The World's End
Director: Edgar Wright
Cast: Simon Pegg, Martin Freeman, Nick Frost, Rosamund Pike, Eddie Marsan, Paddy Considine, David Bradley, Mark Heap, Thomas Law
Rating: (R13)
4 stars (out of 5)
Shaun of the Dead has become something of a cult classic since its release in 2004.
In 2007 when Simon Pegg reunited with Nick Frost and director Edgar Wright for Hot Fuzz, they told everyone who would listen that they were planning on making a trilogy.
The World's End (Rialto and Hoyts) is the third part of that trilogy, that is if you are prepared to accept that a fondness for ice cream, a lot of gore, and jumping fences as a shortcut constitutes a thematic link.
Mostly fans are going to be happy because these films have always been a sort of in-joke.
Pegg has a lovely time playing Gary King, a very overgrown adolescent whose peak life experience was a pub crawl with his mates in 1990 to mark the end of secondary school.

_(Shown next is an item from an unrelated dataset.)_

Computed values

## GB diffusion of self-interstitial Ir in CsCl-type IrAl along the symmetric Σ5 (310) boundary with tilt axis [001]
PBEsol results
remark: not checked against measurements
segregation energy from the same defect in bulk IrAl (negative if bound): -7.49 eV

The others have more or less grown up and are not enraptured when Gary turns up inviting them to re-create that magical night, but against all their better judgement they are powerless to resist and go along.
Once the pub crawl begins they quickly realise that something is not quite right about their old home town.
Best thing: Nick Frost is a very funny guy and he has some great zingers here as Andy, Gary's disgruntled ex-best friend.
Worst thing: As with so many movies it does not quite know how to stop.
See it with: Some proof that you really are 13.